• **GOAL OF THE EXERCISE**: According to the blog comment on string theory and supersymmetry, how many hits did an arxiv search for the keywords "tuning supersymmetry" give during the past year?

• **PASSAGE FOR REVIEW**:
*** Block opens ***

Hence I disagree somewhat with the premise of this blog. I don't think that string theory is not even wrong, but rather that it in fact is wrong.
Posted by: Thomas Larsson at April 29, 2005 04:11 AM
There are many potential signals of supersymmetry, some of which should already have been triggered. Apart from direct discovery of sparticles, we could have seen e.g. a light Higgs, proton decay, muon g-2 deviation, permanent electric dipole moment, WIMPs, and probably many other things that I don't know about. An arxiv search for the keywords "tuning supersymmetry" gave 35 hits during the past year, the most recent one being hep-ph/0504246. Let me quote from the introduction
"Another problem comes from the fact that LEP II did not discover any superparticles or the Higgs boson. In most supersymmetric theories, this leads to severe fine-tuning of order a few percent to reproduce the correct scale for electroweak symmetry breaking. This problem is called the supersymmetric fine-tuning problem".
I am no expert on SUSY phenomenology and never claimed to be. But if the experts say that there is a fine-tuning problem, I see no reason to doubt that.

*** Block closes ***

• **MATERIAL SUPPLIED**:
*** Block opens ***

DFT results

formula	symmetry	system	theory	remark	result	experiment
C₁₆H₂₂Br₆F₂P₂Sn	P1̄, no. 2	-	rVV10	-	frequency of the lowest Γ-point optical mode (negative values denote imaginary frequencies) 24.99 cm⁻¹	-
Ni₁₃CoIr₂	P4/mmm, no. 123	-	rev-vdW-DF2	-	electronic density of states near the Fermi level (within about 0.4 eV) 1.686 states/eV per atom; near-EF spin polarization -42.38 %; largest on-site spin moment 1.707 μ_B	-
HfNiSi₂	Pmn2₁, no. 31	-	PBEsol+DMFT	-	calculated bandgap 0.00 eV	-
MoAu₂	Cmcm, no. 63	-	EAM (force field)	-	frequency of the lowest Γ-point optical mode (negative values denote imaginary frequencies) 48.74 cm⁻¹	-
VSe	P6₃/mmc, no. 194	(0001) biaxial strain, ε = +2%	r2SCAN meta-GGA	not the ground state	atomic volume 19.8 Å^3/atom	unstrained VSe (P63/mmc): volume 16.59 Å³/atom (diffraction)
HfCo₄Ge₆	I4̄2m, no. 121	-	GGA-PBEsol	-	atomic volume 14.5 Å^3/atom	-
CrZrN₂	C2/m, no. 12	++− spin pattern	GGA-PBEsol	-	electronic density of states near the Fermi level (within about 0.4 eV) 0.473 states/eV per atom; near-EF spin polarization 1.82 %; largest on-site spin moment 2.153 μ_B; E − E(FM start) 119.1 meV per Cr atom	-
CaTeF6	C2/m	-	r2SCAN meta-GGA	-	atomic volume 19.0 Å^3/atom	-
LuCuO₃	R3̄c, no. 167	-	SevenNet-l3i5 (machine-learned potential)	-	atomic volume 10.5 Å^3/atom	-
Hf₃PtS₈	P3̄m1, no. 164	-	TASK	-	calculated bandgap 1.52 eV	-
GeBi₂Sb₂Se₇	P3̄m1, no. 164	-	r2SCAN+rVV10	-	formation energy -0.32 eV atom⁻¹	-
InBi	P4/nmm, no. 129	(100) biaxial strain, ε = -3.6%	r2SCAN+D3(BJ)	doubtful	average vF 6.167 10⁵ m/s	-
Ni₄CoAl₅	P4/mmm, no. 123	same cell size and shape as Ni₄AgAl₅	MS-PBEl	-	electronic density of states near the Fermi level (within about 0.2 eV) 0.454 states/eV per atom	-
ordered AlAs₀.₄Sb₀.₆	R3̄m, no. 166	-	HSE06 hybrid DFT	-	calculated bandgap 0.00 eV	-
Ge₄Si₇C	P3m1, no. 156	-	HISS	-	calculated lowest direct bandgap 0.226 eV	-
ZrPd₅Ga	P4/mmm, no. 123	-	HSE06 hybrid DFT	-	calculated bandgap 0.00 eV	-
ZrIr	Pmma, no. 51	-	GGA-PBEsol	-	formation energy -0.80 eV atom⁻¹	-
MoNb₂AlC₃	R3m, no. 160	-	PET-OMat-S (machine-learned potential)	-	formation energy -0.16 eV atom⁻¹	-
Bi₃NbO₇	C222₁, no. 20	(010) biaxial strain, ε = +0.8%	r2SCAN meta-GGA	-	atomic volume 15.0 Å^3/atom	-
MnRh₂Pb₄	P4/mmm, no. 123	-	MACE-MPA-0 (machine-learned potential)	not the ground state	GH 22.16 GPa; E_Hill 60.16 GPa; elastic stiffness c11 104.9 GPa; elastic stiffness c12 57.75 GPa; elastic stiffness c13 50.78 GPa; elastic stiffness c33 104.5 GPa	-
Ti₃VRu₂Si₄	Amm2, no. 38	+1.5% [010] uniaxial strain	r2SCAN meta-GGA	-	lattice parameter a 3.807 angstrom; lattice constant b 8.870 angstrom; c-axis length 8.551 angstrom; D_calc 5.854 g/cm3; average nearest-neighbor distance 2.448 angstrom; shortest V–neighbor distance in the first coordination shell 2.505 angstrom	-
BaRhO₆Br	P312, no. 149	-	MS2	-	calculated lowest direct bandgap 1.173 eV	-
wurtzite CdTe	-	strained +3% in shear between [0001] and [112̄0]	GGA-PBEsol	-	reciprocal of the direction-averaged inverse hole effective mass 0.169 m_0; ΔE vs. the undeformed cell 1.110 meV/atom; τ_shear 0.355 GPa	unstrained CdTe (zincblende, F-43m): hole mass 0.66 m_e
Ru₃PtNi₂	Cmmm, no. 65	-	GGA-PBEsol	-	D_calc 13.38 g/cm3; average nearest-neighbor distance 2.573 angstrom; lattice parameter a 3.693 angstrom; lattice constant b 11.01 angstrom; c-axis length 3.760 angstrom; mean bond length between the Ru site and its 12 nearest neighbours 2.622 angstrom	-
La₂ZnSi	P4/mmm, no. 123	-	PBEsol+SOC	doubtful	electronic density of states near the Fermi level (within about 0.2 eV) 0.560 states/eV per atom	-
TiMnRh₂	P4/mmm, no. 123	-	GGA-PBEsol	not the ground state; doubtful	electronic density of states near the Fermi level (within about 0.2 eV) 0.796 states/eV per atom; near-EF spin polarization 7.78 %	-
SrAuO₂	C2/m, no. 12	-1.5% [010] uniaxial strain	MS-B86bl	-	ΔE vs. the undeformed cell 1.730 meV/atom; applied uniaxial stress (σ > 0 for tension) -2.084 GPa	-
CeP5	P21/m	-	GGA-PBEsol	-	lattice parameter a 4.464 angstrom; lattice constant b 9.429 angstrom; c-axis length 5.499 angstrom; D_calc 4.526 g/cm3; average nearest-neighbor distance 2.312 angstrom; ∠(a, c) of the conventional cell 110.7 degrees	-
Ti2MoWAg6Al6	Fmmm	+2.4% uniaxial strain along [010]	mBEEF	-	electronic density of states near the Fermi level (within about 0.4 eV) 0.641 states/eV per atom	-
Fe₂NiB	I4̄, no. 82	+0.5% [001] uniaxial strain	r2SCAN meta-GGA	-	lattice parameter a 8.531 angstrom; c-axis length 4.255 angstrom; D_calc 7.774 g/cm3; average nearest-neighbor distance 2.129 angstrom; shortest B–neighbor distance in the first coordination shell 2.114 angstrom; maximum distance from B to its first-shell neighbors 2.232 angstrom	-
Y₅O	R3̄m, no. 166	-	GGA-PBEsol	-	formation energy -0.95 eV atom⁻¹	-
AgHg₂ScSe₂S₂	P1, no. 1	-	HSE06 hybrid DFT	-	calculated lowest direct bandgap 1.715 eV	-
We ran DD-PBE0 on oxygen vacancy in amorphous indium–gallium oxide (In:Ga atomic ratio 1:5) (remark: a learned potential made the glass; may be too deep; leaves out levels buried in the valence band) and found that its standard deviation over sites of the filled Kohn-Sham defect level (charge 0) is 0.44 eV. We ran LAK with a full core hole on r2SCAN geometries on a random O atom in non-crystalline In–Ga–Zn oxide with [In]:[Ga]:[Zn] = 1:1:2 (non-defective) (remark: such values missed their lab check; a learned potential made the glass) and found that its onset of the O K-edge absorption (where the cross-section reaches 0.25 Mb, with 1 eV broadening, calibrated to ZnO's measured peak, mean over 32 sites) is 532.00 eV, its onset of the O K-edge absorption (where the cross-section reaches 0.25 Mb, with 1 eV broadening, calibrated to ZnO's measured peak, lowest of 32 sites) is 531.12 eV, its onset of the O K-edge absorption (where the cross-section reaches 0.25 Mb, with 1 eV broadening, calibrated to ZnO's measured peak, highest of 32 sites) is 532.65 eV, its scatter (1σ) of the onset of the O K-edge absorption (over 32 sites) is 0.39 eV, its onset of the O K-edge absorption (where the cross-section reaches 0.25 Mb, with 1 eV broadening, calibrated to ZnO's measured peak, mean over the 3 sites where it's bonded to 2 Ga and 1 Zn) is 532.56 eV and its onset of the O K-edge absorption (where the cross-section reaches 0.25 Mb, with 1 eV broadening, calibrated to ZnO's measured peak, mean over the 4 sites where it's bonded to 1 Ga and 2 Zn) is 532.17 eV. We ran ωB97M-V//ωB97X-D3(BJ) on gaseous RuO2I (name: iododioxoruthenium) and found that its change in the anion's energy on relaxing from the neutral's geometry is -0.24 eV. When a gallium vacancy defect in gallium phosphide (charge -3, atom: Ga with 4 P at 2.31 to 2.39 Å, 3.8 Å from the defect) is calculated with r2SCAN, the Bader charge of Ga (ground state) is 0.77 e and the change in the Bader charge of Ga (from the perfect crystal) is -0.03 e. We ran transition-state theory on HSE06-D3(BJ)//r2SCAN+rVV10 on the reaction O-H* + HfI4 → O-HfI3* + HI (first ligand exchange) on low-cristobalite SiO2(101) with 4.9 single silanol groups per square nanometre (cell cross-section 1.63 nm² parallel to the surface) (remark: r2SCAN+rVV10 missed its lab check on barriers; a lower path may exist; the products lie above the transition state) and found that its log10 of the rate constant of crossing the barrier in s⁻¹ (from the adsorbed state, 100 °C) is 7.2, its log10 of the rate constant of crossing the barrier in s⁻¹ (from the adsorbed state, 200 °C) is 8.2, its log10 of the rate constant of crossing the barrier in s⁻¹ (from the adsorbed state, 300 °C) is 8.9 and its log10 of the rate constant of crossing the barrier in s⁻¹ (from the adsorbed state, 400 °C) is 9.3. We ran r2SCAN on Sb_i migration in A-type lanthanum oxide (path: the lowest for long-range travel within one plane, charge -1) (remark: not checked against measurements) and found that its migration barrier is 0.09 eV, its migration volume (positive if pressure raises the barrier) is 9.1 Å³, its slope of the migration barrier with tensile biaxial strain in the (001) plane is 22 meV/%, its slope of the migration barrier with tensile strain under uniaxial stress along [100] (minimum over orientations) is -4 meV/% and its slope of the migration barrier with tensile strain under uniaxial stress along [100] (maximum over orientations) is 19 meV/%. We ran transition-state theory on optB88-vdW//r2SCAN+rVV10 on the reaction RuO4 → RuO3* + O* at a full inhibitor layer of CF3COOH (bound by CF3COOH → C2O2F3* + ½ H2; 5.6 per nm²) on bare TiN(100) (1.78 nm² cell, gas at 10 Pa) (remark: not checked against measurements; from a constrained structure, not a true saddle; its electronic state is in doubt; other bonds change too; the inhibitors move aside, over an unknown barrier; the product can fall back, so it assumes a further step that takes 1 s; the top may be a constrained point on the way into the layer; with estimated vibrations) and found that its log10 of the net rate per site in s⁻¹, ignoring competing reactions (150 °C) is -22.6, its log10 of the net rate per site in s⁻¹, ignoring competing reactions (250 °C) is -18.3 and its log10 of the net rate per site in s⁻¹, ignoring competing reactions (350 °C) is -16.7. We ran optB88-vdW//PBE0-D3(BJ) on the gas-phase reaction Al(C2H5)2(dmap) → Al(CH3N(CH2)CH2CH(CH3)O)(C2H5) + C2H6 (dmap: 1-dimethylamino-2-propoxide) (remark: the same calculation in ωB97M-V missed its lab check on main-group barriers) and found that its activation enthalpy at 298 K (one step) is 208.4 kJ/mol. We ran rev-vdW-DF2 on the band of the antisymmetric N-H stretch of hydrogen-bonded NH2 bonded to Si (one mode per cell) at the reacting site before the step N-MoF5* + N2H4 → N-MoF4(NHNH2)* + HF (earlier: MoF6 binds at N-H and loses F as HF; one surface proton had also moved) on (0001) face of beta-Si3N4 carrying 6.0 NH2 sites and 6.0 NH sites per nm² (cell covering 1.5 square nanometres) and found that its mean length of the stretching bonds is 1.022 Å. We ran ωB97X-D3(BJ) on gaseous VO(OMe)2⁺ (singlet, cation of: dimethoxooxovanadium) and found that its zero-point energy is 2.412 eV. When an O atom (bonded to 1 Ga and 2 Zn; 2.97 Å from the defect) (the lower in shift of 2 such) at an O vacancy holding one H (charge +1; as H on metal; the missing O was bonded to 2 Ga and 2 Zn; nearest metals Zn at 1.8 Å, Zn at 2.0 Å, Ga at 2.5 Å, Zn at 3.0 Å and Ga at 3.0 Å) in a-Ga-Zn-O (cation ratio Ga:Zn = 1:1) is calculated with r2SCAN (remark: not checked against measurements; a learned potential made the glass; without the cell's charged background, about 0.2 eV higher per unit of positive charge; with the core hole its sign may differ), the initial-state O 1s binding-energy shift (relative to its element's mean in the defect-free film) is -0.53 eV and the initial-state O 1s binding-energy shift (relative to the same atom without the defect) is 0.07 eV. We ran r2SCAN molecular dynamics on the recoil ejection of SiF2 from the surface of fluorine-modified silicon (100) (starting surface: clean, p(2×2) asymmetric dimers, amount added: 10.2 atoms/nm²) (SiF2 group with 2 Si–Si bonds to the solid and its Si at 1.49 Å below the outermost atom, launched as a whole with 5.413 eV along the outward normal, 1.18 nm² surface cell, T = 0 K, single trajectory) and found that its kinetic energy of the SiF2 along the normal (at 14.33 fs) is 4.49 eV, its kinetic energy of the SiF2 along the normal (at 28.68 fs) is 2.99 eV, its kinetic energy of the SiF2 along the normal (at 48.59 fs) is 1.39 eV, its kinetic energy of the SiF2 along the normal (at 87.82 fs) is 0.22 eV, its kinetic energy of the SiF2 along the normal (at 149.93 fs) is 0.32 eV and its kinetic energy of the SiF2 along the normal (at 198.97 fs) is 0.40 eV.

{"compound": "cubic Ni₂₀Hf₃B₆", "space_group": "Fm3̄m, no. 225", "method": "PBE", "net moment [μB per atom]": 0.0}
{"compound": "hexagonal manganese antimonide", "system": "-1% (0001) biaxial strain", "method": "PBE", "net moment [μB per atom]": 1.6, "observed": "unstrained MnSb (P63/mmc): saturation moment per atom = 1.76 μB (extrapolated to 0 K)"}
{"compound": "orthorhombic Fe₂Rb₂O₃", "space_group": "Pnma, no. 62", "method": "r2SCAN", "net moment [μB per atom]": 0.0}
{"compound": "L10 FeNi", "system": "ε_[001] = +1.5%, uniaxial", "method": "LAK", "net moment [μB per atom]": 1.8, "observed": "unstrained Fe0.5Ni0.5 (alloy, Fm-3m): saturation moment per atom = 1.69 μB (experimental value quoted from Swartzendruber et al.)"}
{"compound": "rhombohedral HfTi₂BaO₆", "space_group": "R32, no. 155", "system": "3 GPa", "method": "PBE", "net moment [μB per atom]": 0.1}
{"compound": "monoclinic Pb₂MnTiSi₂", "space_group": "C2/m, no. 12", "method": "optB88-vdW", "net moment [μB per atom]": 0.5}
{"compound": "cubic Rh₄CuCoO₈", "space_group": "F4̄3m, no. 216", "system": "ε_[001] = -0.75%, uniaxial", "method": "PBEsol", "net moment [μB per atom]": 0.2}
{"compound": "FeCoNi2", "space_group": "R-3m", "system": "-1.5% biaxial strain in the (0001) plane", "method": "PBEsol", "net moment [μB per atom]": 1.3}
{"compound": "NiCdCl₄", "system": "isolated sheet", "method": "PBEsol+U", "net moment [μB per atom]": 0.3}
{"compound": "RuFe", "space_group": "R-3m", "method": "LAK", "remark": "not the ground state", "net moment [μB per atom]": 1.8}
{"compound": "hexagonal Mo₂VC₃", "space_group": "P6̄m2, no. 187", "system": "lattice parameters set to TaMo₂C₃ values", "method": "PBEsol", "net moment [μB per atom]": 0.0}
{"compound": "NiO₈Cl₂", "system": "isolated sheet, isotropic in-plane strain of +1%", "method": "PBEsol+U", "net moment [μB per atom]": 0.2}
{"compound": "orthorhombic vanadium(III) oxide chloride", "space_group": "Pmmn, no. 59", "system": "-2.4% biaxial strain parallel to (001), zero out-of-plane strain", "method": "LDA", "net moment [μB per atom]": 0.7}
{"compound": "rhombohedral Zn₄CdCoO₆", "space_group": "R3, no. 146", "method": "WC", "net moment [μB per atom]": 0.3}
{"compound": "titanium tribromide", "system": "isolated sheet, uniaxially strained by -1.5% along a shortest lattice vector", "method": "PBE", "net moment [μB per atom]": 0.2}
{"compound": "orthorhombic VNbHf₂O₈", "space_group": "Cmm2, no. 35", "system": "ε_[100] = -1%, uniaxial", "method": "PBEsol", "net moment [μB per atom]": 0.2}
{"compound": "tetragonal NbVSr₂O₆", "space_group": "P4/mmm, no. 123", "system": "-2.25% biaxial strain parallel to (001), zero out-of-plane strain", "method": "PBE", "net moment [μB per atom]": 0.2}
{"compound": "orthorhombic europium(II) hydride", "space_group": "Pnma, no. 62", "system": "-0.75% (001) biaxial strain", "method": "SCAN", "net moment [μB per atom]": 2.3}
{"compound": "hexagonal Fe₇Ge₄", "space_group": "P6̄m2, no. 187", "system": "+1% biaxial strain parallel to (112̄0), zero out-of-plane strain", "method": "PBE", "net moment [μB per atom]": 1.2}
{"compound": "rutile-type vanadium(II) fluoride", "system": "+1% (001) biaxial strain", "method": "TPSS", "net moment [μB per atom]": 1.0}
{"compound": "monoclinic V₂Li₅F₁₃", "space_group": "C2/m, no. 12", "method": "r2SCAN", "net moment [μB per atom]": 0.1}
{"compound": "CeRuSi", "space_group": "P4/nmm", "method": "PBEsol", "net moment [μB per atom]": 0.1}
{"compound": "tetragonal VTiO₄", "space_group": "I4̄m2, no. 119", "system": "-3% (110) biaxial strain", "method": "LDA", "net moment [μB per atom]": 0.1}
{"compound": "orthorhombic Cr₂ZnNa₂O₆", "space_group": "Fdd2, no. 43", "method": "PBE+U", "net moment [μB per atom]": 0.4}
{"compound": "Ni3Cu", "space_group": "I4/mmm", "system": "+3% uniaxial strain along [110]", "method": "PBE", "net moment [μB per atom]": 0.4}
{"compound": "Mn2PtPd5", "space_group": "P4/mmm", "system": "+1.6% biaxial strain in the (110) plane", "method": "WC", "net moment [μB per atom]": 1.1}
{"compound": "orthorhombic Mn₂SbNbO₇", "space_group": "Ima2, no. 46", "method": "r2SCAN", "net moment [μB per atom]": 0.0}
{"compound": "orthorhombic Ir₂GdSi", "space_group": "Pnma, no. 62", "method": "PBE+U", "net moment [μB per atom]": 1.8}
{"compound": "VMoSSe3", "space_group": "P3m1", "method": "LDA", "net moment [μB per atom]": 0.0}
{"compound": "Ta2CrN3", "space_group": "Immm", "method": "r2SCAN+rVV10", "net moment [μB per atom]": 0.5}
{"compound": "tetragonal AlZnCuMn", "space_group": "P4mm, no. 99", "system": "8 GPa", "method": "LDA", "net moment [μB per atom]": 0.5}
{"compound": "rhombohedral Pt₇Eu₃B₂", "space_group": "R3̄m, no. 166", "method": "PBE+U", "net moment [μB per atom]": 1.8}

formula	space group	system	theory	remark	result	lab value
HfZrTi<sub>2</sub>N<sub>4</sub>	P4mm	Pb<sub>Ti</sub> (site 2 of 2), 1 out of 8	r2SCAN	-	a-axis length 3.173 Å; unit cell dimension c 8.948 Å; ⟨d<sub>NN</sub>⟩ (dopant site, 6-fold coordination) 2.411 Å; per-atom volume change ΔV/V<sub>0</sub> 4.225 %	-
L12 Ni<sub>3</sub>Sn	-	Ir<sub>Ni</sub>, Ir doping level: 8.33%	r2SCAN	-	a-axis length 3.718 Å; ⟨d<sub>NN</sub>⟩ (dopant site, 12-fold coordination) 2.659 Å; per-atom volume change ΔV/V<sub>0</sub> 2.430 %	-
Y<sub>3</sub>Zn<sub>2</sub>Ga<sub>4</sub>	C2/m	-	r2SCAN	-	a-axis length 10.63 Å; b-axis lattice constant 4.312 Å; unit cell dimension c 8.361 Å	-
Mn<sub>2</sub>PdNi<sub>9</sub>	P4/mmm	Fe<sub>Mn</sub>, Fe doping level: 25%	PBEsol	-	a-axis length 3.529 Å; unit cell dimension c 10.61 Å; ⟨d<sub>NN</sub>⟩ (dopant site, 12-fold coordination) 2.471 Å; per-atom volume change ΔV/V<sub>0</sub> -0.376 %	-
SrFeO<sub>6</sub>I	P312	-	r2SCAN	not the ground state	a-axis length 5.202 Å; unit cell dimension c 5.349 Å	-
defect chalcopyrite CdAl<sub>2</sub>S<sub>4</sub>	-	-	PBEsol	-	a-axis length 5.522 Å; unit cell dimension c 10.14 Å	a = 5.552 Å (tetragonal, single crystal)
Ni7Au2	P-31m	Pt substituting for Ni (next to 6 Au and 6 Ni), 1 in 21	r2SCAN	-	a-axis length 4.576 Å; unit cell dimension c 6.225 Å; ⟨d<sub>NN</sub>⟩ (dopant site, 12-fold coordination) 2.669 Å; per-atom volume change ΔV/V<sub>0</sub> 1.938 %	-
Hf3VN4	R-3m	Nb substituting for Hf (site 1 of 3), 5.56% Nb	r2SCAN	-	a-axis length 3.161 Å; unit cell dimension c 60.46 Å; ⟨d<sub>NN</sub>⟩ (dopant site, 6-fold coordination) 2.299 Å; per-atom volume change ΔV/V<sub>0</sub> -0.263 %	-
Hg<sub>2</sub>PCl<sub>2</sub>	C2/m	Pb<sub>P</sub>, 1 out of 6	r2SCAN	-	a-axis length 9.389 Å; b-axis lattice constant 7.950 Å; unit cell dimension c 7.737 Å; ⟨d<sub>NN</sub>⟩ (dopant site, 4-fold coordination) 2.727 Å; per-atom volume change ΔV/V<sub>0</sub> 7.238 %	-
RuAsP	P2/m	Sb<sub>As</sub>, 1 out of 8	r2SCAN	-	a-axis length 5.316 Å; b-axis lattice constant 2.966 Å; unit cell dimension c 6.101 Å; ⟨d<sub>NN</sub>⟩ (dopant site, 4-fold coordination) 2.532 Å; per-atom volume change ΔV/V<sub>0</sub> 1.900 %	-
MgLaRu<sub>2</sub>Ge<sub>2</sub>	P4mm	-	r2SCAN	-	a-axis length 4.304 Å; unit cell dimension c 6.463 Å	-
A15 V<sub>3</sub>Ir	-	Zn<sub>Ir</sub>, 1 out of 8	r2SCAN	-	a-axis length 4.754 Å; ⟨d<sub>NN</sub>⟩ (dopant site, 12-fold coordination) 2.667 Å; per-atom volume change ΔV/V<sub>0</sub> -0.132 %	-
ZnGeN2	R3m	-	r2SCAN	-	a-axis length 3.184 Å; unit cell dimension c 15.82 Å	-
Zr<sub>2</sub>AgIn	P4/mmm	-	r2SCAN	-	a-axis length 3.138 Å; unit cell dimension c 8.450 Å; density 8.087 g cm⁻³; average nearest-neighbor distance 3.037 Å; minimum interatomic distance 3.010 Å	-
Ga<sub>3</sub>Al<sub>2</sub>P<sub>4</sub>Sb	R3m	-	HSE06	-	a-axis length 3.961 Å; unit cell dimension c 48.58 Å; density 3.840 g cm⁻³; average nearest-neighbor distance 2.389 Å; minimum interatomic distance 2.357 Å	-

*** Block closes ***

• **SOLUTION TO THIS EXERCISE**: 35 hits.